Participants completed three and a half or eight days of learning (depending upon experience) to prepare them for the final exam which is a compulsory qualification for anyone wanting to be a Sports Director for a UCI WorldTour team.
Topics covered ranged from team audits, to the sporting control of road races, anti-doping, equipment, leadership and driving in races.
After reports emerged last month that a young British rider was denied food and water by her Director Sportif, it’s good to hear that this training happens and that women are being encouraged to take part.
Among the eight women to receive a scholarship from the UCI WCC was multiple Scottish title holder and Commonwealth Games medalist, Charline Joiner. The ever effervescent Joiner retired from Elite cycling recently, having decided to move on and search for new challenges.
The Scot, who coaches under the company name ‘Dynamique Fitness’, said: “I have been under good Sport Directors and bad ones so I know how important the job is.”

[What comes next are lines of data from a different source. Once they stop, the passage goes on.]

Simulation summary

CuCo4Nb (space group F-43m), neutral antisite Co on the Nb sublattice (Co_Nb), 24-atom cell, from the pure elements; HSE (remark: doubtful: it includes the strain energy of another functional's geometry); ΔE_f -0.11 eV
Ga2ZnHf (space group P4/mmm), neutral Ga vacancy (V_Ga), 32-atom cell, from the pure elements; PET-OMAD-S (machine-learned potential); ΔE_f 1.15 eV
Zr3Se2Te4 (space group P-3m1), neutral Zr vacancy (next to 6 Te), 36-atom cell, from the pure elements; DFT-LDA (remark: doubtful: it includes the strain energy of another functional's geometry); ΔE_f 5.05 eV
ZnMg2Ba3 (space group P4/mmm), neutral antisite Ba on the Mg sublattice (Ba_Mg), 24-atom cell, from the pure elements; HSE (remark: doubtful: it includes the strain energy of another functional's geometry); ΔE_f 0.68 eV
Nb2TiK3O9 (space group P-3m1), neutral antisite Nb on the K sublattice (Nb_K) (site 2 of 2), 30-atom cell, from the pure elements; mBEEF (remark: doubtful: it includes the strain energy of another functional's geometry); ΔE_f -2.23 eV
Rh6SrGeAs3 (space group P-6m2), neutral native Sr interstitial (Sr_i), 33-atom cell, from the pure elements; HSE (remark: doubtful: it includes the strain energy of another functional's geometry); ΔE_f 6.66 eV
WV6Si (space group Pm-3), neutral vanadium vacancy (Vac_V), 32-atom cell, from the pure elements; r2SCAN+SOC; ΔE_f 3.10 eV
TiHf7C8 (space group C2/m), neutral C vacancy (V_C) (site 3 of 3), 32-atom cell, from the pure elements; DFT-LDA (remark: doubtful: it includes the strain energy of another functional's geometry); ΔE_f 1.56 eV
Sc2RhGa8 (space group P4/mmm), neutral Ga vacancy (site 1 of 3), 33-atom cell, from the pure elements; r2SCAN+D3(BJ)-ATM; ΔE_f 0.76 eV
Al2Mo3Ta3C4 (space group P-3m1), neutral Ta vacancy (V_Ta) (3-fold site), 48-atom cell, from the pure elements; GGA-PBEsol (remark: doubtful: the cell isn't fully relaxed); ΔE_f 3.46 eV
Al2InMgSr (space group Imm2), neutral antisite Al on the Mg sublattice (Al_Mg), 25-atom cell, from the pure elements; r2SCAN+D3(BJ); ΔE_f 0.11 eV
Ge2Bi2STe4 (space group R3m), neutral antisite Bi on the Ge sublattice (Bi_Ge) (next to 3 S), 36-atom cell, from the pure elements; mBEEF (remark: doubtful: it includes the strain energy of another functional's geometry); ΔE_f -0.17 eV
TlAlF4 (space group C2/c), neutral F vacancy (2-fold site), 24-atom cell, from the pure elements; r2SCAN+rVV10; ΔE_f 7.17 eV
AlIn5As2Sb4 (space group P1), neutral In vacancy (V_In) (site 1 of 5), 36-atom cell, from the pure elements; PET-OMAD-S (machine-learned potential); ΔE_f 2.52 eV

Joiner is busy coaching and working as a personal trainer, but has ambitions to start and direct a women’s team in the future:“My dream is to start a women’s team or help a team grow. I don’t want to jump into anything prematurely but by 2018 I would like to direct a team.”
Talking about the training course, she said: “This course has been amazing. We have learned so much, even things that as riders we didn’t know. It’s a lot of information and I don’t think I have ever been so tired, even riding a stage race! But it is all so important. It’s a question of making people more aware of the rules and regulations. We are the new generation of Sport Directors who will be able to say, ‘well no, actually you cannot do that’.”
The course isn’t only for ex-athletes, one of the other women taking part was Ana Vivas, of Colombia. Vivas doesn’t have a cycling background but works at the Federación Colombiana de Ciclismo and is the federation’s contact for the UCI.
She commented: “In Colombia the cyclists are getting better and better, so we should get better too. I work with the future, and I work with people’s dreams so I need to be the best possible person I can.”
She added: “I am not a sports person but more of a book person. I know the regulations very well but I have a lot to learn from other people on this course who have so many stories to tell of their racing careers. It is amazing when you think about it. We have all come here (to the UCI World Cycling Centre) from the world over because of cycling. You could say that cycling is the new future of humanity!”